Text provided:
- - -

The main advantages of this approach are that it is relatively inexpensive ($1,000 to $2,000 to install a single sump pit and pump) and minimally disrupts interior and exterior structures. And if it doesn’t work, the sump can be used in a more elaborate interior drainage system.
The main disadvantage is that it may not solve the water problem. Water from other parts of the floor area or from outside the walls may not find its way to the sump pit. And the pump will wear out—sometimes in less than 10 years.
Because the sump pump is plugged into an electrical outlet, it won’t work during power outages—perhaps during heavy rainstorms when you need it most. If your basement is finished or contains valuables, consider paying an extra $500 to $1,000 for a sump pump with a battery backup system.
Once a sump pump is installed in your basement, periodically test and maintain it. Activate the pump (during dry spells) by pouring water into the sump pit. If it doesn’t turn on, it may be clogged with silt or burned out. Unplug the pump, remove it from the pit, and scoop out any silt (it’s fun for the whole family). After you clean out the silt, put one or two bricks in the bottom of the pit to allow more space for silt to accumulate. Reinstall the pump and retest it by pouring water into the pit. If it still doesn’t run, replace it.

- - -

What the task requires:
Answer these questions from the sump pump text.
1. What does it cost to install a single sump pit and pump?
2. Why won't the sump pump work during power outages?
3. After cleaning the silt out of the pit, what should be put in its bottom?

Supplied material:
- - -

0.8325, 0.002, 0.0131], ["C", 0.6642, 0.1658, 0.0111], ["C", 0.8325, 0.4997, 0.0126], ["C", 0.9995, 0.8341, 0.0129], ["C", 0.9987, 0.3326, 0.0127], ["Si", 0.1663, 0.6668, 0.0524], ["Si", 0.3332, 0.9999, 0.0522], ["Si", 0.1663, 0.1668, 0.052], ["Si", 0.3334, 0.5001, 0.0527], ["Si", 0.4995, 0.8338, 0.0525], ["Si", 0.5003, 0.3331, 0.0521], ["Si", 0.6667, 0.6669, 0.0528], ["Si", 0.8334, 0.0008, 0.0522], ["Si", 0.666, 0.1665, 0.0512], ["Si", 0.8329, 0.4994, 0.052], ["Si", 0.0001, 0.8335, 0.0521], ["Si", 0.9993, 0.3326, 0.052], ["C", 0.1667, 0.5, 0.0653], ["C", 0.3333, 0.8333, 0.0653], ["C", 0.1667, 1.0, 0.0653], ["C", 0.3333, 0.3333, 0.0653], ["C", 0.5, 0.6667, 0.0653], ["C", 0.5, 0.1667, 0.0653], ["C", 0.6667, 0.5, 0.0653], ["C", 0.8333, 0.8333, 0.0653], ["C", 0.6667, 1.0, 0.0653], ["C", 0.8333, 0.3333, 0.0653], ["C", 0.0, 0.6667, 0.0653], ["C", 0.0, 0.1667, 0.0653], ["Si", 0.1667, 0.5, 0.1047], ["Si", 0.3333, 0.8333, 0.1047], ["Si", 0.1667, 1.0, 0.1047], ["Si", 0.3333, 0.3333, 0.1047], ["Si", 0.5, 0.6667, 0.1047], ["Si", 0.5, 0.1667, 0.1047], ["Si", 0.6667, 0.5, 0.1047], ["Si", 0.8333, 0.8333, 0.1047], ["Si", 0.6667, 1.0, 0.1047], ["Si", 0.8333, 0.3333, 0.1047], ["Si", 0.0, 0.6667, 0.1047], ["Si", 0.0, 0.1667, 0.1047], ["C", 0.1667, 0.6667, 0.1178], ["C", 0.3333, 0.0, 0.1178], ["C", 0.1667, 0.1667, 0.1178], ["C", 0.3333, 0.5, 0.1178], ["C", 0.5, 0.8333, 0.1178], ["C", 0.5, 0.3333, 0.1178], ["C", 0.6667, 0.6667, 0.1178], ["C", 0.8333, 0.0, 0.1178], ["C", 0.6667, 0.1667, 0.1178], ["C", 0.8333, 0.5, 0.1178], ["C", 0.0, 0.8333, 0.1178], ["C", 0.0, 0.3333, 0.1178], ["Si", 0.1667, 0.6667, 0.1571], ["Si", 0.3333, 0.0, 0.1571], ["Si", 0.1667, 0.1667, 0.1571], ["Si", 0.3333, 0.5, 0.1571], ["Si", 0.5, 0.8333, 0.1571], ["Si", 0.5, 0.3333, 0.1571], ["Si", 0.6667, 0.6667, 0.1571], ["Si", 0.8333, 0.0, 0.1571], ["Si", 0.6667, 0.1667, 0.1571], ["Si", 0.8333, 0.5, 0.1571], ["Si", 0.0, 0.8333, 0.1571], ["Si", 0.0, 0.3333, 0.1571], ["C", 1.0, 0.5, 0.17], ["C", 0.1667, 0.8333, 0.17], ["C", 0.0, 0.0, 0.17], ["C", 0.1667, 0.3333, 0.17], ["C", 0.3333, 0.6667, 0.17], ["C", 0.3333, 0.1667, 0.17], ["C", 0.5, 0.5, 0.17], ["C", 0.6667, 0.8333, 0.17], ["C", 0.5, 1.0, 0.17], ["C", 0.6667, 0.3333, 0.17], ["C", 0.8333, 0.6667, 0.17], ["C", 0.8333, 0.1667, 0.17], ["Si", 1.0, 0.5, 0.2094], ["Si", 0.1667, 0.8333, 0.2094], ["Si", 0.0, 0.0, 0.2094], ["Si", 0.1667, 0.3333, 0.2094], ["Si", 0.3333, 0.6667, 0.2094], ["Si", 0.3333, 0.1667, 0.2094], ["Si", 0.5, 0.5, 0.2094], ["Si", 0.6667, 0.8333, 0.2094], ["Si", 0.5, 1.0, 0.2094], ["Si", 0.6667, 0.3333, 0.2094], ["Si", 0.8333, 0.6667, 0.2094], ["Si", 0.8333, 0.1667, 0.2094], ["C", 0.1667, 0.6667, 0.2225], ["C", 0.3333, 0.0, 0.2225], ["C", 0.1667, 0.1667, 0.2225], ["C", 0.3333, 0.5, 0.2225], ["C", 0.5, 0.8333, 0.2225], ["C", 0.5, 0.3333, 0.2225], ["C", 0.6667, 0.6667, 0.2225], ["C", 0.8333, 0.0, 0.2225], ["C", 0.6667, 0.1667, 0.2225], ["C", 0.8333, 0.5, 0.2225], ["C", 0.0, 0.8333, 0.2225], ["C", 0.0, 0.3333, 0.2225], ["H", 0.1667, 0.6667, 0.2448], ["H", 0.3333, 0.0, 0.2448], ["H", 0.1667, 0.1667, 0.2448], ["H", 0.3333, 0.5, 0.2448], ["H", 0.5, 0.8333, 0.2448], ["H", 0.5, 0.3333, 0.2448], ["H", 0.6667, 0.6667, 0.2448], ["H", 0.8333, 0.0, 0.2448], ["H", 0.6667, 0.1667, 0.2448], ["H", 0.8333, 0.5, 0.2448], ["H", 0.0, 0.8333, 0.2448], ["H", 0.0, 0.3333, 0.2448], ["O", 0.9435, 0.2353, 0.7026], ["O", 0.6498, 0.1028, 0.6505], ["O", 0.1664, 0.8353, 0.9655], ["O", 0.5298, 0.84, 0.7568], ["O", 0.6737, 0.846, 0.605], ["O", 0.1713, 0.9878, 0.7624], ["O", 0.5938, 0.5429, 0.7956], ["O", 0.8325, 0.1663, 0.9645], ["O", 0.19, 0.6063, 0.914], ["Ga", 0.9561, 0.9294, 0.9319], ["Ba", 0.3457, 0.3343, 0.9295], ["O", 0.0051, 0.9826, 0.6027], ["Ga", 0.3992, 0.4403, 0.7891], ["O", 0.8629, 0.0164, 0.9107], ["O", 0.0641, 0.3278, 0.919], ["Ba", 0.8443, 0.5032, 0.9296], ["O", 0.3371, 0.1607, 0.9664], ["Ga", 0.319, 0.9799, 0.7824], ["Ga", 0.3099, 0.5063, 0.6209], ["O", 0.4679, 0.9698, 0.9641], ["O", 0.1523, 0.8159, 0.6029], ["O", 0.157, 0.1612, 0.6521], ["Ba", 0.3025, 0.8611, 0.7231], ["Ga", 0.2428, 0.3342, 0.8523], ["Ga", 0.1447, 0.0514, 0.6836], ["O", 0.8535, 0.783, 0.7567], ["O", 0.6774, 0.3343, 0.6052], ["O", 0.9777, 0.9791, 0.7049], ["O", 0.1334, 0.8843, 0.8668], ["Ga", 0.9381, 0.5195, 0.7396], ["O", 0.0236, 0.0032, 0.8113], ["Ga", 0.2199, 0.1685, 0.7455], ["O", 0.4695, 0.0816, 0.7588], ["Ga", 0.3011, 0.9967, 0.9473], ["Ga", 0.8185, 0.7977, 0.7184], ["O", 0.2626, 0.2119, 0.875], ["O", 0.1848, 0.361, 0.9665], ["O", 0.9552, 0.6061, 0.6517], ["Ga", 0.6128, 0.0407, 0.7688], ["O", 0.3991, 0.0753, 0.9115], ["O", 0.0812, 0.363, 0.8577], ["O", 0.1649, 0.3252, 0.6056], ["Ga", 0.9897, 0.653, 0.6154], ["O", 0.3751, 0.6661, 0.707], ["O", 0.6429, 0.8108, 0.866], ["Ga", 0.4163, 0.7624, 0.7893], ["O", 0.5102, 0.5082, 0.9672], ["O", 0.3542, 0.7571, 0.8408], ["O", 0.3775, 0.3329, 0.7577], ["Ga", 0.3847, 0.6093, 0.6721], ["O", 0.8367, 0.6625, 0.6016], ["Ba", 0.8222, 0.1077, 0.8543], ["O", 0.7067, 0.8837, 0.7086], ["O", 0.5479, 0.9537, 0.8045], ["Ga", 0.0628, 0.1869, 0.799], ["O", 0.6693, 0.3444, 0.9639], ["Ga", 0.9972, 0.8735, 0.7818], ["Ga", 0.8552, 0.0477, 0.6916], ["Ga", 0.0038, 0.1151, 0.6247], ["O", 0.7604, 0.2256, 0.9057], ["O", 0.0018, 0.4984, 0.6024], ["O", 0.5025, 0.0075, 0.6045], ["O", 0.8549, 0.0195, 0.653], ["Ga", 0.1142, 0.9079, 0.8313], ["O", 0.4794, 0.2304, 0.6556], ["Ga", 0.2351, 0.04, 0.8887], ["O", 0.7611, 0.4772, 0.7494], ["O", 0.0096, 0.5029, 0.9663], ["O", 0.5304, 0.78, 0.6546], ["O", 0.8015, 0.7546, 0.9188], ["Ga", 0.5412, 0.7439, 0.7268], ["O", 0.9871, 0.0021, 0.9662], ["Ga", 0.1612, 0.5043, 0.948], ["O", 0.81, 0.6736, 0.6917], ["Ga", 0.1489, 0.4611, 0.8904], ["O", 0.3137, 0.0082, 0.8198], ["O", 0.3328, 0.6661, 0.6022], ["O", 0.0252, 0.4337, 0.7553], ["Ga", 0.4526, 0.6965, 0.8625], ["O", 0.2208, 0.5489, 0.6513], ["Ba", 0.3199, 0.8393, 0.6414], ["O", 0.5296, 0.674, 0.9237], ["Ba",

- - -

Task result:
1. $1,000 to $2,000
2. It is plugged into an electrical outlet.
3. One or two bricks